Posted: Aug. 5, 2004
WILL HARKINS GET A LUCKY BREAK?
By Celia Cohen
An unforeseen ally could help Michael E. Harkins get a light sentence for his excesses at the Delaware River & Bay Authority. It is the U.S. Supreme Court.
In the time since Harkins pleaded guilty in March to living the high life on the public's tab, the Supreme Court decided a case that is having an untold impact on federal and state sentencings across the country.
For Harkins, a consummate political dealmaker who used to talk about waiting for the sun, the moon and the stars to line up before he would make his move, the legal heavens may have swung his way.
His sentencing, which was going to be complicated, anyway, has been rescheduled twice, pushed back from June 15 to Aug. 17 and now to Oct. 18, but there is no guarantee it will be held then.
The maximum jail time Harkins could face was eight years, but under federal sentencing guidelines, he was supposed to be looking at five months to two years. Because of the Supreme Court decision, however, those sentencing guidelines are now suspect.
One educated assessment put Harkins' incarceration at as little as three months.

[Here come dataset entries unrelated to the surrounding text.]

With DFT-r2SCAN, we obtain for a neutral Ir-on-Mn antisite in Hf3MnIr2 (space group P4/mmm) (24-atom cell, from the pure elements) (remark: doubtful) a defect formation enthalpy ΔHf of -1.3 eV.
Calculations on I_Br (site 2 of 2) in CaH₂PbO₂Br₂ (space group Cm) (1 in every 8 substituted) with BEEF-vdW (remark: doubtful: it includes the strain energy of another functional's geometry) yield a substitutional energy of 0.6 eV.
With DFT-HSE06, we obtain for TaWCo₃ (space group Cc) a calculated VBM–CBM gap of 0.0 eV.
With DFT-PBEsol, we obtain for Mo₄RuRh₇Co₄ (space group Fmm2) a DOS within ~0.4 eV of EF of 0.996 states/eV per atom, a Hill-averaged shear modulus GH of 162.5 GPa, a VRH-averaged elastic modulus E of 412.6 GPa, a highest zone-center phonon frequency of the computed cell of 263.5 cm⁻¹, a MoRu₂Co–MoRh₂Co mixing energy (Pmm2 endmembers as reference) of -1.723 meV per atom and a Voigt-Reuss-Hill Poisson ratio ν_VRH of 0.270.
With BEEF-vdW, we obtain for neutral v_Ag (site 1 of 3) in BaAg₁₂ (space group C2/m) (supercell size: 26 atoms) a DOS within ~0.4 eV of EF of 0.285 states/eV per atom.
With HISS, we obtain for the (100) facet of AgCu₂Al₂ (space group P4/mbm) (film thickness 10.7 Å) a calculated VBM–CBM gap of 0.0 eV.
With SevenNet-0+D3(BJ) (machine-learned potential), we obtain for Na₅HCl₃F (space group Cm) a cell volume per atom of 19 Å^3/atom.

The federal case at issue is Blakely v. Washington, which was decided in June by a 5-4 vote. The Supreme Court ruled that a defendant's sentence must be based upon the facts that either were admitted at a plea hearing or else found by a jury.
In Harkins' case, he admitted at his plea hearing to much less than what the prosecutors accused him of doing. The two sides were supposed to thrash it out afterwards, and whatever they decided would be the basis for his sentence when it was set by U.S. District Judge Kent A. Jordan. At the time, it was a standard practice.
"Harkins is exactly the case that's going to be impacted by Blakely," said Edmund D. "Dan" Lyons Jr., a Wilmington defense attorney who used to be a federal prosecutor. "It may not take him off the hook entirely in terms of incarceration, but it certainly will help him out."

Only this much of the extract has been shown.